Chemical structures will be harvested from graduate work and analysed for promising drug and materials leads
The feeling that the vast majority of information contained within your painstakingly prepared thesis is destined to be forgotten will be familiar to many a PhD student. But this may be about to change for synthetic chemists, thanks to a team of researchers who have amassed a digital collection of more than 75,000 compounds from PhD theses that might otherwise have mouldered in obscurity.

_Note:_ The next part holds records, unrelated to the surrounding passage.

* TaWMo2 (space group P4/mmm), neutral Mo vacancy, 32-atom cell: PBEsol density of electronic states g(E) within roughly 0.4 eV on either side of the Fermi level 0.586 states/eV per atom
* Ag8Sn (space group No. 139): r2SCAN+SOC density of electronic states g(E) within roughly 0.4 eV on either side of the Fermi level 0.262 states/eV per atom
* Mo3Se8V (space group No. 187): rVV10 density of electronic states g(E) within roughly 0.4 eV on either side of the Fermi level 0.175 states/eV per atom, DOS spin polarization near EF -25.32 %, maximum spin magnetic moment on a single atom 0.924 μ_B
* RuZr5 (space group No. 123), Ti_Zr (site 3 of 3), 1 in 20: BEEF-vdW density of electronic states g(E) within roughly 0.4 eV on either side of the Fermi level 1.192 states/eV per atom
* CHfNZr (space group No. 156), W_Hf (next to 6 C), 1 in 8: PBEsol density of electronic states g(E) within roughly 0.4 eV on either side of the Fermi level 0.279 states/eV per atom
* O4VW (space group No. 109): PBEsol density of electronic states g(E) within roughly 0.4 eV on either side of the Fermi level 0.404 states/eV per atom, mixing energy relative to VO2 and WO2 in the P42/mnm structure -47.23 meV/atom
* HfMoN2 (space group P-6m2): r²SCAN density of electronic states g(E) within roughly 0.4 eV on either side of the Fermi level 0.407 states/eV per atom
* LaIr3Ni2 (space group P6/mmm), Pd substituting for Ni, 1 in 12: r²SCAN density of electronic states g(E) within roughly 0.4 eV on either side of the Fermi level 0.858 states/eV per atom
* Al2Ga3P2Sb3 (space group No. 160), Sb_Ga⁰ (next to 1 P and 3 Sb), 30-atom cell: MS1 (remark: doubtful: the average over energy may be far from the value at the Fermi level itself, and can even change the other way) density of electronic states g(E) within roughly 0.4 eV on either side of the Fermi level 0.085 states/eV per atom
* Ag2Au3In3 (space group No. 193): HSE06 density of electronic states g(E) within roughly 0.4 eV on either side of the Fermi level 0.230 states/eV per atom
* Zr4SnPN2 (space group P-6m2), neutral Sn vacancy, 32-atom cell: HSE06 density of electronic states g(E) within roughly 0.4 eV on either side of the Fermi level 0.318 states/eV per atom
* AlPd4Ti3 (space group No. 51), V_Ti⁰ (site 3 of 3), 32-atom cell: PBEsol density of electronic states g(E) within roughly 0.4 eV on either side of the Fermi level 0.946 states/eV per atom, DOS spin polarization near EF 6.57 %, total spin moment ms of the cell 4.206 μ_B, maximum spin magnetic moment on a single atom 0.495 μ_B
* Hf3N6Sc2Y (space group No. 12): optB88-vdW density of electronic states g(E) within roughly 0.4 eV on either side of the Fermi level 0.215 states/eV per atom
* Ni2Sn2Zn3 (space group No. 194), V_Ni⁰ (8-fold site), 42-atom cell: HSE06 density of electronic states g(E) within roughly 0.4 eV on either side of the Fermi level 0.230 states/eV per atom
* La8S3Sb5 (space group No. 166): r2SCAN+D3(BJ)-ATM density of electronic states g(E) within roughly 0.4 eV on either side of the Fermi level 0.377 states/eV per atom
* BGa2Mg3Ru3 (space group No. 157): optB88-vdW density of electronic states g(E) within roughly 0.4 eV on either side of the Fermi level 0.543 states/eV per atom
* Al2CuIr (space group No. 67), Pb_Ir, 25% Pb: HSE06 density of electronic states g(E) within roughly 0.4 eV on either side of the Fermi level 0.214 states/eV per atom
* PbO2 (space group Pnma), Sn substituting for Pb, 1 in 8: HSE06 density of electronic states g(E) within roughly 0.4 eV on either side of the Fermi level 0.083 states/eV per atom
* Ir3Nb (space group No. 221), Rh_Ir, 1 in 24: PBEsol density of electronic states g(E) within roughly 0.4 eV on either side of the Fermi level 0.447 states/eV per atom
* Ni7W (space group No. 187), Pd_Ni (site 3 of 3), 1 in 21: WC density of electronic states g(E) within roughly 0.4 eV on either side of the Fermi level 1.298 states/eV per atom
* Zr6NO (space group P-31c), P substituting for O, 1 in 4: LDA density of electronic states g(E) within roughly 0.4 eV on either side of the Fermi level 0.732 states/eV per atom
* NaO9Sr2Ta3 (space group No. 164), V_O⁰ (5-fold site), 30-atom cell: BLYP density of electronic states g(E) within roughly 0.4 eV on either side of the Fermi level 0.271 states/eV per atom
* NiTi2 (space group No. 227): r2SCAN+rVV10 density of electronic states g(E) within roughly 0.4 eV on either side of the Fermi level 1.224 states/eV per atom
* Ni9PdPt2 (space group No. 123), V_Pd⁰, 48-atom cell: r²SCAN density of electronic states g(E) within roughly 0.4 eV on either side of the Fermi level 1.075 states/eV per atom, DOS spin polarization near EF -71.35 %, total spin moment ms of the cell 32.9 μ_B, maximum spin magnetic moment on a single atom 0.879 μ_B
First-principles data

Calculations on gaseous RhBr2 (name: rhodium dibromide) with ωB97X-D3(BJ) yield a zero-point energy EZP of 0.040 eV. Calculations on gaseous Al(SiMe3)Cl⁻ (singlet, anion of: chloro(trimethylsilyl)aluminium) with ωB97X-D3(BJ) yield a zero-point energy EZP of 3.046 eV. Calculations on gaseous SiH3(OMe) (name: methoxysilane) with ωB97X-D3(BJ) yield a zero-point energy EZP of 1.843 eV. Calculations on gaseous MoO2Cl(OH) (name: chloro(hydroxo)dioxomolybdenum) with ωB97X-D3(BJ) yield a zero-point energy EZP of 0.589 eV, a smallest harmonic wavenumber of 164 cm^-1 and a highest ν_harm of 3890 cm^-1. With ωB97X-D3(BJ), we obtain for gaseous IrFCl⁻ (triplet, anion of: chlorofluoroiridium) a zero-point energy EZP of 0.070 eV. With ωB97X-D3(BJ), we obtain for gaseous C5Me5H⁺ (doublet, cation of: pentamethylcyclopentadiene) a zero-point energy EZP of 6.342 eV. Calculations on gaseous SnMe3(NMe2)⁺ (doublet, cation of: (dimethylamido)trimethyltin) with ωB97X-D3(BJ) yield a zero-point energy EZP of 5.171 eV. Calculations on gaseous MoSCl3⁻ (triplet, anion of: trichlorosulfidomolybdenum) with ωB97X-D3(BJ) yield a zero-point energy EZP of 0.135 eV, a smallest harmonic wavenumber of 64 cm^-1 and a highest ν_harm of 560 cm^-1. Calculations on gaseous SeOCl2⁻ (doublet, anion of: dichlorooxoselenium) with ωB97X-D3(BJ) yield a zero-point energy EZP of 0.117 eV. Calculations on gaseous nHexNH2 (name: hexylamine) with ωB97X-D3(BJ) yield a zero-point energy EZP of 5.668 eV. With ωB97X-D3(BJ), we obtain for gaseous Ru(C6H6)(cod)⁺ (doublet, cation of: (benzene)(1,5-cyclooctadiene)ruthenium) a zero-point energy EZP of 7.877 eV. With ωB97X-D3(BJ), we obtain for gaseous MoO2(OiPr) (name: isopropoxodioxomolybdenum) a zero-point energy EZP of 2.857 eV. Calculations on gaseous SiH2(OEt)⁺ (singlet, cation of: ethoxodihydridosilicon) with ωB97X-D3(BJ) yield a zero-point energy EZP of 2.399 eV. With ωB97X-D3(BJ), we obtain for gaseous In(EtCp)Me2⁻ (doublet, rearranged, anion of: (ethylcyclopentadienyl)dimethylindium) a zero-point energy EZP of 5.677 eV. With ωB97X-D3(BJ), we obtain for gaseous ZrCl4(thf)⁺ (doublet, cation of: tetrachloro(tetrahydrofuran)zirconium) a zero-point energy EZP of 3.403 eV. With ωB97X-D3(BJ), we obtain for gaseous Bi(vinyl)2⁺ (singlet, cation of: divinylbismuth) a zero-point energy EZP of 2.291 eV. Calculations on gaseous GaOI (name: iodooxogallium) with ωB97X-D3(BJ) yield a zero-point energy EZP of 0.095 eV. Calculations on gaseous LuF3⁺ (doublet, cation of: lutetium trifluoride) with ωB97X-D3(BJ) yield a zero-point energy EZP of 0.131 eV. Calculations on gaseous SeCl(SMe)⁺ (doublet, cation of: chloro(methanethiolato)selenium) with ωB97X-D3(BJ) yield a zero-point energy EZP of 1.113 eV, a smallest harmonic wavenumber of 64 cm^-1 and a highest ν_harm of 3198 cm^-1. With ωB97X-D3(BJ), we obtain for gaseous Mn2(CO)10⁺ (doublet, rearranged, cation of: dimanganese decacarbonyl) a zero-point energy EZP of 2.369 eV. Calculations on gaseous SnCl2(NCMe) (name: (acetonitrile)dichlorotin) with ωB97X-D3(BJ) yield a zero-point energy EZP of 1.322 eV. With ωB97X-D3(BJ), we obtain for gaseous RuCl2(CO)⁺ (quartet, cation of: carbonyldichlororuthenium) (remark: a ground state's spin is unsure) a zero-point energy EZP of 0.293 eV, a smallest harmonic wavenumber of 69 cm^-1 and a highest ν_harm of 2322 cm^-1. With ωB97X-D3(BJ), we obtain for gaseous Hf(OH)2⁺ (doublet, cation of: dihydroxohafnium) a zero-point energy EZP of 0.711 eV, a smallest harmonic wavenumber of 163 cm^-1 and a highest ν_harm of 3916 cm^-1. Calculations on gaseous SiMe2Br⁺ (singlet, cation of: bromodimethylsilicon) with ωB97X-D3(BJ) yield a zero-point energy EZP of 2.035 eV. Calculations on gaseous NbOCl2⁻ (triplet, anion of: dichlorooxoniobium) with ωB97X-D3(BJ) (remark: a ground state's spin is unsure) yield a zero-point energy EZP of 0.124 eV. Calculations on gaseous Sn(NH2)2⁺ (doublet, cation of: diamidotin) with ωB97X-D3(BJ) yield a zero-point energy EZP of 1.308 eV, a smallest harmonic wavenumber of 44 cm^-1 and a highest ν_harm of 3680 cm^-1. With ωB97X-D3(BJ), we obtain for gaseous Zr(OtBu)2 (name: bis(tert-butoxo)zirconium) a zero-point energy EZP of 6.865 eV.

The effort is part of a Royal Society of Chemistry (RSC) funded pilot project to build-up a national compound collection. In its current form the collection exists in silico, with structures stored on the RSC’s chemical database ChemSpider. The collection is not yet accessible, but will be made into an open resource under a Creative Commons licence once the evaluation process for the pilot process is complete.
‘This should be a resource that is available to anybody whose work depends on using molecules,’ says Tim Gallagher, a chemistry professor at the University of Bristol, UK, who is one of the project’s coordinators. He explains the project grew from a much smaller initiative run within the university to try and ‘get the molecule makers talking to the molecule users’ by gathering data from synthetic chemistry PhD theses.
‘[Theses are] published documents, so they’re in the public domain already and they’re largely IP-free,’ says Gallagher. He says that past efforts to set up a physical collection of compounds that could be used as a resource have run into trouble because of concerns with intellectual property, as well as the huge amount of work that would be involved in synthesising and curating samples. Keeping the collection virtual and using data from published theses gets around a lot of these problems. ‘Here’s a way that we can actually demonstrate the value of [publically funded] research,’ he says. ‘All this stuff has been sitting on shelves gathering dust basically – why not put it to good use?’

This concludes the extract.